The Committee recently conducted a risk horizon scanning exercise related to banks' NBFI activities and discussed supervisory and policy implications resulting from the recent distress of specific NBFIs. These discussions highlighted the following:

  • While the types of NBFIs and the size of banks' exposures to NBFIs vary across jurisdictions, these exposures are growing in size and have the potential to cause further financial stability concerns.
  • Banks engage with NBFIs across a wide range of transactions. Common NBFI counterparties for banks are investment and pension funds as well as insurance companies and broker-dealers. Banks' exposures to NBFIs include traditional credit facilities such as credit lines and fully collateralised short-term wholesale loans. Banks are also exposed to NBFI counterparties through more complex instruments in the areas of derivatives and securities financing, leveraged lending and prime brokerage, which may give rise to counterparty credit and liquidity risks with concentration, illiquidity and leverage as key considerations.
  • Supervisors consider bank exposures to highly leveraged counterparties involving derivatives and securities financing transactions to be the riskiest. These types of exposures raise concerns about opaque concentration risks and potential sudden market stress, stemming from margin calls and fire sales of assets. In some instances, supervisors also note an increasing risk with regards to cryptoasset-related services provided by NBFIs.
  • The collapse of Archegos Capital Management highlighted deficiencies in some banks' risk management practices. Those deficiencies include:

    • insufficient governance and risk management frameworks, including risk monitoring and stress testing in relation to the business strategy;
    • inadequate collection of information on clients' positions and exposures as part of due diligence, and limited efforts to understand and assess clients' investing strategies;

    • the absence of comprehensive limit frameworks;

    • weak margining practices, including the use of "static" margining and inadequately calibrated margining by some banks; and

    • possible regulatory arbitrage behaviour regarding the leverage ratio requirement.
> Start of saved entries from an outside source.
Estimates, from a fitted model

For each compound: ML-estimated highest phonon frequency [cm⁻¹]; ML-estimated average volume per atom [Å³]; ML-estimated formation energy [eV/atom]; ML-estimated modulus of compression [gigapascals]
Cu3S3ICl | 390, 21.4, -0.34, 47
CsSi2Au | 510, 30.5, -0.13, 28
Cr0.04Bi0.96TeO4 | 800, 14.10, -1.27, 70
EuTiNbO6 | 860, 12.20, -3.29, 160
Si17W12N8O58 | 1300, 14.74, -2.39, 54
Li2.1Mn3Ni0.9O8 | 650, 9.71, -1.96, 120
Ag0.1Na0.9BH8O7 | 3700, 8.67, -1.35, 26
CH4ClO4 | 4000, 10.77, -0.91, 14
Ba3Sr6Sn2Te3O20 | 750, 15.07, -2.52, 100
Co(CO)2 | 2000, 15.10, -0.68, 39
| Compound | Space group | Theory | Remark | Predicted band gap [eV] |
|---|---|---|---|---|
| Ba2Hf3Mg9Al6Cr3 | P-6, hexagonal | ML-HSE06 | - | 0.0 |
| MnTi4S8 | C2/m, monoclinic | ML-HSE06 | - | 0.0 |
| Ag2WSe4 | I-42m, tetragonal | ML-HSE06 | - | 1.7 |
| C20H32O2Si4 | P-1, triclinic | ML-HSE06 | - | 5.0 |
| K2CuP2S6 | P21/c, monoclinic | ML-DD-r2SCANH | - | 3.3 |
| Rb2Cr2UO10 | P-1, triclinic | ML-DD-RSH-CAM with spin-orbit coupling | - | 6.2 |
| IrCrGe | Pmn21, orthorhombic | ML-HSE06 | - | 0.0 |
| Ag4Sn2TeSeBr4 | Cmc21 | ML-GW (G0W0 from HSE06) | - | 2.3 |
| CuCoRh2O5 | P-6m2 | ML-HSE06 | - | 1.6 |
| Cs2BaP2O7 | P21/c, monoclinic | an ML model of an optimally tuned hybrid with spin-orbit coupling | - | 8.6 |
| Sm2Cr2Bi4W2Br2O17 | P-1, triclinic | ML-HSE06 | 4f levels left out | 2.8 |
| MgW4O12 | Ibam, orthorhombic | ML-HSE06 | - | 0.0 |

# Properties predicted by machine learning for materials that may not exist (not simulated directly)

## InMg₂Ru₈Sr₃ [R3̄]
ML-r2SCAN meta-GGA results
13 component of the elastic stiffness tensor in Voigt notation: 60 GPa

## C₇KNNa₄O₂S₂ [P2₁/c]
ML-r2SCAN+rVV10 results
13 component of the elastic stiffness tensor in Voigt notation: 18 GPa

## Nd₃O₁₄P₄RbSe [P2₁]
ML-r2SCAN meta-GGA results
13 component of the elastic stiffness tensor in Voigt notation: 43 GPa

## Au₄Y₃ [I4/mmm]
ML-r2SCAN meta-GGA results
13 component of the elastic stiffness tensor in Voigt notation: 65 GPa

## BiHf₂Nb₃P₂Pd₃ [Cm]
ML-r2SCAN meta-GGA results
13 component of the elastic stiffness tensor in Voigt notation: 124 GPa

## Ag₂Ca₂In₁₅ [R3̄m]
ML-r2SCAN meta-GGA results
13 component of the elastic stiffness tensor in Voigt notation: 39 GPa

## Ir3Ga [I4/mcm]
ML-r2SCAN meta-GGA results
13 component of the elastic stiffness tensor in Voigt notation: 222 GPa

## LaCuTe2O7 [Ama2]
ML-r2SCAN meta-GGA results
13 component of the elastic stiffness tensor in Voigt notation: 61 GPa

## Al₃Cu₂Sc₃ [Cmcm]
ML-r2SCAN meta-GGA results
13 component of the elastic stiffness tensor in Voigt notation: 62 GPa

## PtTiZn₂ [P2/m]
ML-r2SCAN meta-GGA results
13 component of the elastic stiffness tensor in Voigt notation: 93 GPa

## Ca₂OTe [P4/nmm]
ML-r2SCAN+rVV10 results
13 component of the elastic stiffness tensor in Voigt notation: 23 GPa

## C₂RhU₂ [I4/mmm]
ML-r2SCAN meta-GGA results
13 component of the elastic stiffness tensor in Voigt notation: 113 GPa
Compound, Space group, Functional, Result
VCu₅O₆, "C2/m, no. 12", ML-r2SCAN+U and HSE06, ν of the strongest IR band 486 cm⁻¹
CeFr₂Br₄Cl₂, "C2/m, no. 12", ML-r2SCAN+rVV10, electron effective mass mn* (density of states) 40 m_e
Ba₆Al₂GePt₄Rh₂, "Pmma, no. 51", ML-r2SCAN+rVV10, resistivity scaling figure of merit ρλ for the best axis 27.8 ×10⁻¹⁶ Ω m²
BiPtGeAl₂, "I4mm, no. 107", ML-r2SCAN, reflectivity at 550 nm 56.2 %
Y₃As₂Ni, "P-3m1, no. 164", ML-r2SCAN, dip position in the reflection spectrum 582 nm
CuAc₂SbO₆, "P2₁/c, no. 14", ML-HSE06, predicted energy gap including spin-orbit interaction 2.20 eV
HfTi3CN3, Pm-3m, ML-r2SCAN, heat of formation with spin-orbit effects included -1.69 eV per atom
Mo₃CIn, "Cmcm, no. 63", ML-r2SCAN, C_abs/V of a small sphere in water (400–700 nm) 11.5 μm²/μm³
Si2NbCo9, P4/mmm, ML-r2SCAN, cohesive energy with SOC 4.90 eV per atom
NiCa₆O₅, "P6₃/mcm, no. 193", ML-r2SCAN, bulk modulus under hydrostatic loading 95 GPa
MoTa₂Ca₆O₉, "P4/mmm, no. 123", ML-r2SCAN, modulus of elasticity in tension 238 GPa
SrAu4Sn, F-43m, ML-r2SCAN, cohesive energy with SOC 3.61 eV per atom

Values estimated by a neural network for materials that may not exist (not first-principles results).

- 4H-SiC covered by a-La$_{0.9}$Ga$_{0.1}$O$_{1.5}$: ML-r2SCAN with hybrid band edges (remark: a learned potential made the glass; this method failed a lab check) electron barrier 0.17 eV
- amorphous Ge0.8Si0.2O1.22N0.52 on InAlAs2: ML-r2SCAN with hybrid band edges (remark: a learned potential made the glass; this method failed a lab check) electron barrier 0.79 eV
- 4H-SiC covered by a-Sr$_2$Nd$_2$O$_5$: ML-r2SCAN with hybrid band edges (remark: a learned potential made the glass; this method failed a lab check; 4f levels left out) electron barrier -0.49 eV
- ML WS$_2$ covered by a-ZrO$_2$: ML-r2SCAN with hybrid band edges (remark: a learned potential made the glass; this method failed a lab check) electron barrier 1.41 eV
- amorphous Lu0.6Ta0.4O1.16N0.5 on 4H-SiC: ML-r2SCAN with hybrid band edges (remark: a learned potential made the glass; this method failed a lab check) electron barrier -0.16 eV
- amorphous ZnO on Si: ML-r2SCAN with hybrid band edges (remark: a learned potential made the glass; this method failed a lab check) electron barrier -0.93 eV
- GaN covered by a-Zn$_{0.6}$Zr$_{0.4}$O$_{1.4}$: ML-r2SCAN with hybrid band edges (remark: a learned potential made the glass; this method failed a lab check) electron barrier 0.65 eV
- GaSb covered by a-Sr$_{0.9}$Ge$_{0.1}$O$_{1.1}$: ML-r2SCAN with hybrid band edges (remark: a learned potential made the glass; this method failed a lab check) electron barrier 1.45 eV
- amorphous La0.9Ca0.1O1.24N0.14 on InAs: ML-r2SCAN with hybrid band edges (remark: a learned potential made the glass; this method failed a lab check) electron barrier 2.69 eV
- GaN covered by a-Ba$_{0.9}$B$_{0.1}$O$_{1.05}$: ML-r2SCAN with hybrid band edges (remark: a learned potential made the glass; this method failed a lab check) electron barrier 0.86 eV
- GaN covered by a-GaLuO$_3$: ML-r2SCAN with hybrid band edges (remark: a learned potential made the glass; this method failed a lab check) electron barrier 0.92 eV
- 4H-SiC covered by a-Si$_{0.7}$Al$_{0.3}$O$_{1.85}$: ML-r2SCAN with hybrid band edges (remark: a learned potential made the glass; this method failed a lab check) electron barrier 2.37 eV
- amorphous Sc2Zr2O7 on InGaAs2: ML-r2SCAN with hybrid band edges (remark: a learned potential made the glass; this method failed a lab check) electron barrier 2.56 eV
- amorphous BPO4 on 4H-SiC: ML-r2SCAN with hybrid band edges (remark: a learned potential made the glass; this method failed a lab check) electron barrier 4.55 eV
- 4H-SiC covered by a-Sc$_{0.7}$Si$_{0.3}$ON$_{0.43}$: ML-r2SCAN with hybrid band edges (remark: a learned potential made the glass; this method failed a lab check) electron barrier 0.85 eV
- Si covered by a-Mg$_{0.9}$Y$_{0.1}$O$_{0.64}$N$_{0.27}$: ML-r2SCAN with hybrid band edges (remark: a learned potential made the glass; this method failed a lab check) electron barrier 0.53 eV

Output of a DFT surrogate for real and hypothetical materials (not first-principles results)

Task: estimate the ML model of a learned potential result for Si₀.₆₄Al₀.₂₉Sr₀.₀₇O₁.₂₉₈N₀.₃₂₅ glass.
Answer: dens. 2.74 g/cc

Task: estimate the ML model of a learned potential result for a-Mg0.65Si0.24Al0.11O1.295.
Answer: dens. 2.82 g/cc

Neural-network predictions (not simulated directly):

We ran ML-DFT-r2SCAN on Y3AlO [Pm-3m, No. 221] and found that its volume is 21 Å³ per atom.

We ran ML-DFT-r2SCAN on Fe6CAs2 [P-31m, No. 162] and found that its volume is 12 Å³ per atom.

We ran ML-DFT-r2SCAN on CaHfAg4In2 [R-3m, No. 166] and found that its volume is 20 Å³ per atom.

We ran ML-DFT-r2SCAN on InV4Fe [F-43m, No. 216] and found that its volume is 14 Å³ per atom.

When CuZn6Ga [Cmcm, No. 63] is calculated with ML-DFT-r2SCAN, the volume is 15 Å³ per atom.

We ran ML-r2SCAN+rVV10 on FrLiPaCl6 [P-31c, No. 163] and found that its volume is 33 Å³ per atom.

We ran ML-DFT-HSE06 on MgMoC2 [I-42d, No. 122] and found that its volume is 13 Å³ per atom.

We ran ML-r2SCAN+rVV10 on Sb3SeICl6 [P3m1, No. 156] and found that its volume is 31 Å³ per atom.

When Li2Ni3Al2 [I4/mmm, No. 139] is calculated with ML-DFT-r2SCAN, the volume is 12 Å³ per atom.

We ran ML-r2SCAN+rVV10 on Ac3BiO3 [R3c] and found that its volume is 24 Å³ per atom.

When YOs3O9 [P-3c1, No. 165] is calculated with ML-DFT-HSE06, the volume is 12 Å³ per atom.

When Ba3SbP [Cmmm, No. 65] is calculated with ML-r2SCAN+rVV10, the volume is 41 Å³ per atom.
# A fitted model's guesses for real and hypothetical materials (not first-principles results)

Compound; Space group; Functional; Predicted electronic band gap [eV]
orthorhombic KAg2VS4; #40; ML-DD-r2SCANH with spin-orbit coupling; 2.23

Predictions of a model fitted to DFT for possibly hypothetical materials:

We ran ML-r2SCAN on Y3Rh5Ga2 (space group R-3m, no. 166) and found that its compression modulus is 145 GPa.
We ran ML-r2SCAN on a neutral Ni-site vacancy (VNi) in L12-ordered NiPd3 (Ni-rich) and found that its formation enthalpy is 0.88 eV.
When ScHfNi2Sn2 (space group P3m1) is calculated with ML-r2SCAN, the compression modulus is 121 GPa.
We ran ML-r2SCAN on a crystalline V3Al gate electrode on ZrO2, with 2 O/nm² at the interface (remark: a learned potential made the glass; this method failed a lab check) and found that its effective gate work function φ_m,eff is 3.74 eV.
When the AlN (10-10) [P63mc]/HfSe3 (001) [P21/m] interface is calculated with ML-r2SCAN+rVV10 with HSE06 band edges, the valence band offset of AlN with respect to HfSe3 is -0.87 eV.
When SiBO3 (space group P2, no. 3) is calculated with ML-r2SCAN, the m_h* is 2.32 m_e.
We ran ML-r2SCAN+rVV10 on Cs2PtGe2 (space group Cmcm) and found that its rigidity modulus is 10.4 GPa.
When TiVCu2Sn2O10 (space group C2/c, no. 15) is calculated with ML-HSE06, the predicted energy band gap is 2.37 eV.
When As migration by the interstitial mechanism in GeAs2 (space group P-421m) (charge: 3, path: the easiest) is calculated with ML-HSE06 on a learned potential's paths, the migration energy is 0.40 eV.
When a-SiTiYOx (Si:Ti:Y = 56:29:15) is calculated with ML-r2SCAN (remark: a learned potential made the glass), the predicted electronic band gap taking tail states into account is 3.31 eV.
We ran ML-r2SCAN+rVV10 on Cu2ZnSnSe4 (100) [I-4] on a Sb2S3 (100) [Pnma] substrate (remark: this method failed a lab check) and found that its W_sep is 0.28 J m-2.
We ran ML-r2SCAN on Ni3La2GaO6 (space group P6322, no. 182) and found that its predicted energy band gap is 0.00 eV.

  • Supervisors have encouraged banks to improve their practices by reviewing and enforcing existing guidelines and standards. Supervisors have put an increased focus on banks' risk management practices, emphasising rigorous onboarding due diligence and ongoing monitoring, risk-sensitive margining and the importance of robust information disclosures from investment fund counterparties.
  • Recent supervisory work revealed weaknesses in some banks' risk management practices related to commodities trading and highlighted broader counterparty credit risk measurement and management challenges. These weaknesses are often similar to those highlighted in the collapse of Archegos Capital Management, including  the aggregation of counterparty risk exposure to effectively assess the concentration and illiquidity of risk positions, with additional weaknesses unique to commodities in governance, onboarding, risk monitoring and margining.
  • Existing supervisory infrastructure regarding NBFI-related risk is generally sufficient. The Committee is discussing, including through other international forums, how to close data gaps and improve the visibility of interconnections between banks and NBFIs.

The Committee strongly encourages the proper application of existing standards and guidelines, as well as the full and timely implementation of the Basel III standards. It is committed to continuing to exchange supervisory views on banks' exposures to NBFIs including on recent episodes highlighting leverage, concentration and liquidity concerns in the non-bank sector and related supervisory practices. In addition, the Committee continues to contribute to the Financial Stability Board's work on assessing and addressing the risk from NBFIs.